There are many reasons why an IIS worker process can hang. For example, a long running SQL query, searching through a Dictionary object, a non-optimal Regex command, hitting the limits of the process model configuration, etc… can all cause performance to slow.

Previously, I wrote a blog about using the !dtc command in WinDbg. This command shows the settings for the process model at the time the memory dump was taken.

This article will discuss the way to find out if your performance issue is caused by the maxConnection element limit being reached. When the maxConnection is being hit you may find the following errors in the Event Viewer:

  • (PID: ) was recycled because it was suspected to be in a deadlocked state.
  • xxx reported itself as unhealthy for the following reason: ‘Deadlock detected’.

Recall that the default algorithm for calculating the maxConnection element is:

(maxWorkerThread – minFreeThreads) * Number of logical processors

What this means is that the maxConnection value is calculated based on the capacity of the server. I.e. the more logical processors you have the greater number of connections you can have……finally found an opportunity to use that one, yes! And to me that makes sense, the more capacity you have the more work you can do.

So how do you check and see if the maxConnection is being reached? When the slow performance is happening, take a memory dump of the W3WP process for the given worker process. How to do this can be found here for Windows 2003 and here for Windows 2008. Open the memory dump in WinDbg and enter the following command:

!dumpheap -stat -type HttpWebRequest

I use the -stat parameter just in case there are a lot of them. In this case there are ~150, which is not so many so I enter the following and get a list of all HttpWebRequest objects.

!dumpheap -type HttpWebRequest

This command provides the address location for each of the HttpWebRequests. Figure 1 displays a subset of those results.

image

Figure 1, !dumpheap -type HttpWebRequest example

To look at the specific details for a given HttpWebRequest, enter the following command:

!do 0x00000000ff9a28e0

!do is short for Dump Object. The !do command requires the address space of the opbject that you want to see. I picked the first one on the list under the Address column: 0x00000000ff9a28e0. Figure 2 shows the result of the !do command using the HttpWebRequest address.

image

Figure 2, Using !do to get the HttpWebRequest settings

Within the output shown in Figure 2, search for the _ServicePoint Name and Value. Once found, perform another !do command using the Value that is associated with the Name. In this case I used 000000013fb0c1b8. The actual command is below and the results are shown in Figure 3.

!do 000000013fb0c1b8

image

Figure 3, Using !do to get the maxConnection and CurrentConnection values

Search for m_ConnectionLimit and m_CurrentConnections and you can concur that there is a problem here because the limit is equal to the current number of connections. Performing a !dtc which was discussed here, shows the same maxConnection limit as found previously in the ServicePoint. See Figure 4 for the output of the !dtc in this memory dump.

image

Figure 4, !dtc output

You can confirm that the number of processors on the machine is 2, the MaxWorkerThreads is 100 and the minFreeThreads value is 88.

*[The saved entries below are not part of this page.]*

Nb5Cr4Ru (P4/mmm)
functional: ML-r2SCAN
resistivity × MFP along the best axis: 8.6 ×10⁻¹⁶ Ω m²

Sr2MgGaPt (R3m)
functional: ML-r2SCAN+rVV10
resistivity × MFP along the best axis: 17.1 ×10⁻¹⁶ Ω m²

monoclinic LiNa13 (#10)
functional: ML-r2SCAN
resistivity × MFP along the best axis: 18.1 ×10⁻¹⁶ Ω m²

orthorhombic Ga5Mg2Ni3 (#72)
functional: ML-r2SCAN
resistivity × MFP along the best axis: 14.8 ×10⁻¹⁶ Ω m²

Ca2Ni4GeSb3 (P-4m2)
functional: ML-r2SCAN
resistivity × MFP along the best axis: 11.7 ×10⁻¹⁶ Ω m²

tetragonal BiIrPt (#129)
functional: ML-r2SCAN
resistivity × MFP along the best axis: 14.0 ×10⁻¹⁶ Ω m²

rhombohedral Al3GaNi6Sr2 (#161)
functional: ML-r2SCAN
resistivity × MFP along the best axis: 11.4 ×10⁻¹⁶ Ω m²

orthorhombic Ag2BiF6 (#31)
functional: ML-r2SCAN
resistivity × MFP along the best axis: 68.0 ×10⁻¹⁶ Ω m²

hexagonal MoRuZn (#194)
functional: ML-r2SCAN
resistivity × MFP along the best axis: 6.82 ×10⁻¹⁶ Ω m²

Bi2Ca (C2/m)
functional: ML-r2SCAN
resistivity × MFP along the best axis: 17.7 ×10⁻¹⁶ Ω m²

tetragonal AgIn2La8 (#123)
functional: ML-r2SCAN
resistivity × MFP along the best axis: 19.5 ×10⁻¹⁶ Ω m²

tetragonal Au4CaSi4Y (#123)
functional: ML-r2SCAN
resistivity × MFP along the best axis: 16.4 ×10⁻¹⁶ Ω m²

monoclinic AgBaSr2 (#5)
functional: ML-r2SCAN
resistivity × MFP along the best axis: 33.8 ×10⁻¹⁶ Ω m²

orthorhombic FeRuSi2 (#51)
functional: ML-r2SCAN
resistivity × MFP along the best axis: 18.8 ×10⁻¹⁶ Ω m²

monoclinic CN4NbTi2 (#10)
functional: ML-r2SCAN
resistivity × MFP along the best axis: 10.8 ×10⁻¹⁶ Ω m²

tetragonal AlPt4Sc5 (#123)
functional: ML-r2SCAN
resistivity × MFP along the best axis: 9.3 ×10⁻¹⁶ Ω m²

YScAg4 (P4/mmm)
functional: ML-r2SCAN
resistivity × MFP along the best axis: 16.2 ×10⁻¹⁶ Ω m²

monoclinic Bi3La6Ni2Te (#12)
functional: ML-r2SCAN+rVV10
resistivity × MFP along the best axis: 40.6 ×10⁻¹⁶ Ω m²

orthorhombic PdZn5Zr6 (#71)
functional: ML-r2SCAN
resistivity × MFP along the best axis: 23.4 ×10⁻¹⁶ Ω m²

rhombohedral IrRh9Sc3Y8 (#146)
functional: ML-r2SCAN
resistivity × MFP along the best axis: 23.0 ×10⁻¹⁶ Ω m²

tetragonal AuCl4Pd2Zr2 (#123)
functional: ML-r2SCAN
resistivity × MFP along the best axis: 17.5 ×10⁻¹⁶ Ω m²

orthorhombic Sc2SrZr (#38)
functional: ML-r2SCAN
resistivity × MFP along the best axis: 26.3 ×10⁻¹⁶ Ω m²

tetragonal GeInSc2Te4 (#82)
functional: ML-r2SCAN+rVV10
resistivity × MFP along the best axis: 42.5 ×10⁻¹⁶ Ω m²

triclinic AuBaCu (#2)
functional: ML-r2SCAN+rVV10
resistivity × MFP along the best axis: 19.4 ×10⁻¹⁶ Ω m²

hexagonal Ga3MnNb2 (#194)
functional: ML-r2SCAN
resistivity × MFP along the best axis: 25.0 ×10⁻¹⁶ Ω m²

monoclinic AlNi8Os2 (#12)
functional: ML-r2SCAN
resistivity × MFP along the best axis: 11.6 ×10⁻¹⁶ Ω m²

tetragonal Ni2Sc5Sn (#140)
functional: ML-r2SCAN
resistivity × MFP along the best axis: 21.6 ×10⁻¹⁶ Ω m²

trigonal CaNiPd5W3 (#147)
functional: ML-r2SCAN
resistivity × MFP along the best axis: 12.2 ×10⁻¹⁶ Ω m²

trigonal Ga4Li2Pt7SiY (#156)
functional: ML-r2SCAN
resistivity × MFP along the best axis: 13.4 ×10⁻¹⁶ Ω m²

Bi2HfCo9 (P4/mmm)
functional: ML-r2SCAN
resistivity × MFP along the best axis: 13.3 ×10⁻¹⁶ Ω m²

orthorhombic BaLaPdS3 (#63)
functional: ML-r2SCAN+rVV10
resistivity × MFP along the best axis: 20.8 ×10⁻¹⁶ Ω m²

hexagonal AlGeMn (#189)
functional: ML-r2SCAN
resistivity × MFP along the best axis: 13.8 ×10⁻¹⁶ Ω m²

(100 – 88) * 2 = 24 or (200 – 176) = 24

To solve this situation you can optimize the code which is taking some time to complete, increase the capacity on the server or lastly, but not my preferred is to increase the maxConnection setting in the machine.config file. Note that simply increasing the maxConnection value may make the situation worse and not better. This is because adding the ability for more connections will likely add more load on the server and if the server is already having this problem, you are just extrapolating it by allowing more connections.